EXERCISE PASSAGE START
Saturday, 11 June 2011

Portland prepares for millions of climate refugees from Las Vegas and Los Angeles

Soon to be the new home for Hollywood and the Las Vegas casinos?

Millions of desperate climate refugees from Los Angeles, Las Vegas, Phoenix, Denver and other cities are expected to flee to Portland in the next decades, if we are to believe Kat West, director of the Multnomah County (incl. the city of Portland) Office of Sustainability:

Climate disruption will be the defining issue of this century and probably for centuries to come. No famine, no war, no plague, not even natural disasters will compare with the impacts of this event on human civilization.
University of Arizona studies indicate that if greenhouse gases continue to go unchecked, the overused Colorado River – which supplies municipal and agricultural water to seven western states – may be reduced to half of its current flow under a plausible worst-case scenario.
The great cities of Phoenix, Los Angeles and Las Vegas could start to empty out after desperate measures to import water from other areas (including ours) fails. And it’s not just the Southwest that will be impacted; the populations of Denver and Salt Lake City also will face serious water shortages.
Millions of displaced Americans could be on the move. They will not be the first climate refugees in the world, nor the last, but they certainly will be knocking on our door.
We really have only two choices: stamp our feet in frustration or seize this opportunity to prepare for these inevitable guests. If we choose opportunity, we need to start incorporating a revised population estimate into our planning scenarios immediately. We could be facing a population that tops 6 million people in the metro region in the not-too-distant future

Read the entire article here


It is, of course, quite OK for city and county officials anywhere to make plans for dealing with possible natural disasters and other unexpected events. But when a highly paid official describes the future in the way Ms. West does, at least a few taxpayers in Portland may begin to wonder, do we get value for our money?
EXERCISE PASSAGE END
■ ACTIVITY
According to the article on climate refugees and Portland, how many western states receive municipal and agricultural water from the Colorado River?
SUPPLIED INFORMATION START
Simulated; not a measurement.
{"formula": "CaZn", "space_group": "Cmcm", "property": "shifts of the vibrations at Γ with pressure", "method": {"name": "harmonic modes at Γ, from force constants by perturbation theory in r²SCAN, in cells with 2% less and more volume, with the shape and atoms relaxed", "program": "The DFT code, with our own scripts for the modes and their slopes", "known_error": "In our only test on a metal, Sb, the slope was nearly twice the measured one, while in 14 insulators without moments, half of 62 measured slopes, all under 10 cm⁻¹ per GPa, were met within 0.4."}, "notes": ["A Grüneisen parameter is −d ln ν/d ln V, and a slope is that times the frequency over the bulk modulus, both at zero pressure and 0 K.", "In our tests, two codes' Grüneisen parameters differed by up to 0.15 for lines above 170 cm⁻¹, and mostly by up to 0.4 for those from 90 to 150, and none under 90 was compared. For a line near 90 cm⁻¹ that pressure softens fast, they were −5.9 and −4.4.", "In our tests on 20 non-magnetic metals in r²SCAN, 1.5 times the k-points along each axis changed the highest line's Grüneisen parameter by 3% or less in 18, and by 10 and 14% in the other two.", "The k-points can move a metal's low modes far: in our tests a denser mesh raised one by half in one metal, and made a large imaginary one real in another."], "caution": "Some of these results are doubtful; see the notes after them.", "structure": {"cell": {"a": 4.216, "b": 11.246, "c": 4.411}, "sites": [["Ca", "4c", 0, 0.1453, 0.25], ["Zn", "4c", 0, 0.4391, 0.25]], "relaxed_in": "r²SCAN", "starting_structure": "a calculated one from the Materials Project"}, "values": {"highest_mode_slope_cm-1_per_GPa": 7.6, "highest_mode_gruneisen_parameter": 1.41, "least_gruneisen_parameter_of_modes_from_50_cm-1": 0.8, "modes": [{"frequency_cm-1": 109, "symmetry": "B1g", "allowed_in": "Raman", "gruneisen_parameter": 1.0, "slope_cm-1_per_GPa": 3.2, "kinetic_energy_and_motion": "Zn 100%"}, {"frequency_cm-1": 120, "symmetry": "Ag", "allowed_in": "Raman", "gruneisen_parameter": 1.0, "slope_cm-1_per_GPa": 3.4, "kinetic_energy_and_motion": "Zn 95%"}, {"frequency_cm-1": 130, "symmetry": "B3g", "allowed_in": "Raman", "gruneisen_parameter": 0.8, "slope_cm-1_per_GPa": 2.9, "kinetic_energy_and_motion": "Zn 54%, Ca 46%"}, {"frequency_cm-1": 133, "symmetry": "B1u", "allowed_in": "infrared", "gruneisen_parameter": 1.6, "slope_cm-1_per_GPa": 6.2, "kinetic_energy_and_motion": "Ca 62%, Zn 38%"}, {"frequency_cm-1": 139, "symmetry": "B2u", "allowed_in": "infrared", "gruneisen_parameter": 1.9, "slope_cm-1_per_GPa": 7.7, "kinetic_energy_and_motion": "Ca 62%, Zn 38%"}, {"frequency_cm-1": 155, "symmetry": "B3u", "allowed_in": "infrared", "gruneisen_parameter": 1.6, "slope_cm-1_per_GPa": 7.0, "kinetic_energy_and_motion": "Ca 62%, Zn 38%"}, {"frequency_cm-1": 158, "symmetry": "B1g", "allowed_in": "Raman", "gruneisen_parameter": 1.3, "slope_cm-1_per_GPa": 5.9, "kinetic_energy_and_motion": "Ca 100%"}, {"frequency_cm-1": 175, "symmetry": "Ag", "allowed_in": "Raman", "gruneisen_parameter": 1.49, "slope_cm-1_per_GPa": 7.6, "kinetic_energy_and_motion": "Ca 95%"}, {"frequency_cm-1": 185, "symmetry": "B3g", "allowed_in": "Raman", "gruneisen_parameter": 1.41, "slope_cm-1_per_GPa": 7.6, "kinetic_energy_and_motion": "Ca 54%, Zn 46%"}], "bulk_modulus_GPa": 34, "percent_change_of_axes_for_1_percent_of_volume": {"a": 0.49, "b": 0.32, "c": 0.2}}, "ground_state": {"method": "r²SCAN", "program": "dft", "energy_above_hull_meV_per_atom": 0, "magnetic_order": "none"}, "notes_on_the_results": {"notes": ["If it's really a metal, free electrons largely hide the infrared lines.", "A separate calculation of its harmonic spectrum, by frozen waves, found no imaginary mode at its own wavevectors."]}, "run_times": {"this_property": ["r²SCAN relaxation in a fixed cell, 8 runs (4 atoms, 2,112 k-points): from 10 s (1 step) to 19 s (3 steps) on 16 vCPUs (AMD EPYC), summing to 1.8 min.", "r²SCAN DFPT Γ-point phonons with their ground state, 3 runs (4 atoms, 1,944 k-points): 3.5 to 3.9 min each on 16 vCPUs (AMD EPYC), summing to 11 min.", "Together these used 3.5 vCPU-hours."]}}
SUPPLIED INFORMATION END
SUPPLIED INFORMATION START
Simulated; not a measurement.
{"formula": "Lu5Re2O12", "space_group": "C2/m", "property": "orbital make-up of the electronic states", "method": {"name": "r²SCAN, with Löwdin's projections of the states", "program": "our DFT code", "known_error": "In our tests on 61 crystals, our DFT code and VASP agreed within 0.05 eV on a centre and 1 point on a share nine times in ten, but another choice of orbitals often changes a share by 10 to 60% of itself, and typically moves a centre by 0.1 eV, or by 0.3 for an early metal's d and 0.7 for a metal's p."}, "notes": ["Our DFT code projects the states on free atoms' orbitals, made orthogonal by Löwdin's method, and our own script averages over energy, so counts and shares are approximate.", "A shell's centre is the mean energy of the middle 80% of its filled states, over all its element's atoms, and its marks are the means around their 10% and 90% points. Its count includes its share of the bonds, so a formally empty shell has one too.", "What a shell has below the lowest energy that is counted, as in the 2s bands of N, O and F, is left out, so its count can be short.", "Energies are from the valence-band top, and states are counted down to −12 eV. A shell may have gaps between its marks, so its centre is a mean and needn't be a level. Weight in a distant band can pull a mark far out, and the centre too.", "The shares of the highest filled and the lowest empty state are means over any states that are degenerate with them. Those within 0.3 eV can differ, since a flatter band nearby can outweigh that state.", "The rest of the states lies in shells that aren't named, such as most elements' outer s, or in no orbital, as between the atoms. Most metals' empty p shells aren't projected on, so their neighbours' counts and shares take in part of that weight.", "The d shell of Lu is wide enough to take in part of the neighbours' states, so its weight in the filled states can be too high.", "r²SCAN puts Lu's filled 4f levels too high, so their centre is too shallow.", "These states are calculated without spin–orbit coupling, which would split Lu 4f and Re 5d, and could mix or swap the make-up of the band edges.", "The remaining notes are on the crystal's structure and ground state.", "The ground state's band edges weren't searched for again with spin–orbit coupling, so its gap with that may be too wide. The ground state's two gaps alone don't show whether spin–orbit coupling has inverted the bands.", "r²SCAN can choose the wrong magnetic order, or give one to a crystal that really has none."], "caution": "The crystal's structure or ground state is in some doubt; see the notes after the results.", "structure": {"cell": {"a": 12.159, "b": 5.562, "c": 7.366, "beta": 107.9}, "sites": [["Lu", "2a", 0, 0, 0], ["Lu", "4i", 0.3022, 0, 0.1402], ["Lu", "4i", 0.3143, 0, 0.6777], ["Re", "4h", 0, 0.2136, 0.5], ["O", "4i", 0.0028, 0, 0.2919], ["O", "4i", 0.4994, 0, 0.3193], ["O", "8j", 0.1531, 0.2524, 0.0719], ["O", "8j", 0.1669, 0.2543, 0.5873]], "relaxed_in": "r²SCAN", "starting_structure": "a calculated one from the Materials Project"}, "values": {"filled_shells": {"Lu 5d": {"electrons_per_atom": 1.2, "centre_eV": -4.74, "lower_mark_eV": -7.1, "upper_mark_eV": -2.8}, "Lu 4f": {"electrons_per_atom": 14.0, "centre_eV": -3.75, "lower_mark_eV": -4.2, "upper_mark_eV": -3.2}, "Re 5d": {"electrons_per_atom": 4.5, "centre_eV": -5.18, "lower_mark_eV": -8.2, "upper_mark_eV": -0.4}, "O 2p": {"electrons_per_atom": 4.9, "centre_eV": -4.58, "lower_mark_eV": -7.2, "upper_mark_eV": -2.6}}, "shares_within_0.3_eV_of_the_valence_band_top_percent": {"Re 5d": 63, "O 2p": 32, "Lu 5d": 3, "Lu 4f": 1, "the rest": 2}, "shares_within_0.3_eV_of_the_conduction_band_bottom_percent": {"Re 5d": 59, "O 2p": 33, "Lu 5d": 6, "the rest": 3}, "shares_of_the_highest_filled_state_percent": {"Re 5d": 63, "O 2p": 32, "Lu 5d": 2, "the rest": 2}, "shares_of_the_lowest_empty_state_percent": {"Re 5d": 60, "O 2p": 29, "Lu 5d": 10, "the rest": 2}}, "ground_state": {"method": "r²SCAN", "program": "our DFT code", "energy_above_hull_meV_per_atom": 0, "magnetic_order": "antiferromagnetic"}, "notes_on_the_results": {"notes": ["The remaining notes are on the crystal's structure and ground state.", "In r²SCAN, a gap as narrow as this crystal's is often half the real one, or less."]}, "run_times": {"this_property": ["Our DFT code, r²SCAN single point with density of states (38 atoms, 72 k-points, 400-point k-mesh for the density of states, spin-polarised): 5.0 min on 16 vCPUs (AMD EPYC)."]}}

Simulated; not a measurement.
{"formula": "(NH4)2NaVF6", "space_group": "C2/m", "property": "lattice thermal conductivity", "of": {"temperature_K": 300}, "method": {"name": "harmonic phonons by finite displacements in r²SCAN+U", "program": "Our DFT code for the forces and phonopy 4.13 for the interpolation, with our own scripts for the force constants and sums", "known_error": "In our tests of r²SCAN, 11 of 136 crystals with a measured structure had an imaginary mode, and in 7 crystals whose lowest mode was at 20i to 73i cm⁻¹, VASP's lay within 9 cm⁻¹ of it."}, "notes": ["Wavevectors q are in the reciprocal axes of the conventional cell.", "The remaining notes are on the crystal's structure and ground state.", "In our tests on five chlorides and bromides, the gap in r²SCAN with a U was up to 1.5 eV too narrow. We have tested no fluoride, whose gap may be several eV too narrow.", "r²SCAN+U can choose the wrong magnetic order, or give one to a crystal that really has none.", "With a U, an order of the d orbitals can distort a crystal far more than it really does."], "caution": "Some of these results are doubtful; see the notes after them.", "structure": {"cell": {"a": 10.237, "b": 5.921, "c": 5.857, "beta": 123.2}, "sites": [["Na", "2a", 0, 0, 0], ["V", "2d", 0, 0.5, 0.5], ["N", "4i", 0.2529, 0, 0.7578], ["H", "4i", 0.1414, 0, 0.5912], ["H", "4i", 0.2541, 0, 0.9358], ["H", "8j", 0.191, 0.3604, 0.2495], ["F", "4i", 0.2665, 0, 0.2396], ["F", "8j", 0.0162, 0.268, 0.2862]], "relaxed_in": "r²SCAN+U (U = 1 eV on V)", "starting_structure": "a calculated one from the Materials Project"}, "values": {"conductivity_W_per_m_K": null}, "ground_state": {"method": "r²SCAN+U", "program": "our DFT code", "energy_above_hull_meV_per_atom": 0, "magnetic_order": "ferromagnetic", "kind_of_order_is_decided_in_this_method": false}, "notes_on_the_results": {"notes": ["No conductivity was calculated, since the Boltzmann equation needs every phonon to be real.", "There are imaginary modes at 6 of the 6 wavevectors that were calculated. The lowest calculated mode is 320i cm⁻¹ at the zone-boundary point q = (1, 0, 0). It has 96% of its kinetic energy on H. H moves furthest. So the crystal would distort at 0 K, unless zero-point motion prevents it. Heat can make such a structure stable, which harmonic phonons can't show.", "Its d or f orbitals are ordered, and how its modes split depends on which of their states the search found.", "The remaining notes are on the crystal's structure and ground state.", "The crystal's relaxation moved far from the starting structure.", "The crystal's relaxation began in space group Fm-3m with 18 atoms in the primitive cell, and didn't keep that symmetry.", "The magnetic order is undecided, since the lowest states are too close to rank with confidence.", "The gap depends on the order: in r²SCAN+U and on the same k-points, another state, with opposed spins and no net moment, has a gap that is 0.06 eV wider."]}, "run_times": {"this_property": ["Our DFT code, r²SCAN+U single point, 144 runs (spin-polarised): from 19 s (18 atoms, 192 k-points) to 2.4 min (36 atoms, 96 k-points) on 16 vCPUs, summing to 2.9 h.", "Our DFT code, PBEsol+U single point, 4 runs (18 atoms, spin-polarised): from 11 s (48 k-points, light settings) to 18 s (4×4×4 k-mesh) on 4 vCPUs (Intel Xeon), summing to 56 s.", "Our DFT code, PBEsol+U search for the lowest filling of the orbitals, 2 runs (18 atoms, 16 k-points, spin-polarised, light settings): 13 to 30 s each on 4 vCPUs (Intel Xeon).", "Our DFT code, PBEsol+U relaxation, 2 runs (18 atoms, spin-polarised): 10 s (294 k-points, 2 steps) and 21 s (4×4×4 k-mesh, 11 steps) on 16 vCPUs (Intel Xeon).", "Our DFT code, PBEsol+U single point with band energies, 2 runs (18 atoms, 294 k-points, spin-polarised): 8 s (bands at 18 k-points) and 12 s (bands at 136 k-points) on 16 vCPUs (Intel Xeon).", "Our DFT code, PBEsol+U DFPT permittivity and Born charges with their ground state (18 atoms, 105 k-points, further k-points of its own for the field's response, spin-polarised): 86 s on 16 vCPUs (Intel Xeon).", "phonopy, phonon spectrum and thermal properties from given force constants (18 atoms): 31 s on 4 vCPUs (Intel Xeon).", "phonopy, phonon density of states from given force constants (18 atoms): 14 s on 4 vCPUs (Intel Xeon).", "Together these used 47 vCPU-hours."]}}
SUPPLIED INFORMATION END
■ ANSWER SPACE
Seven western states.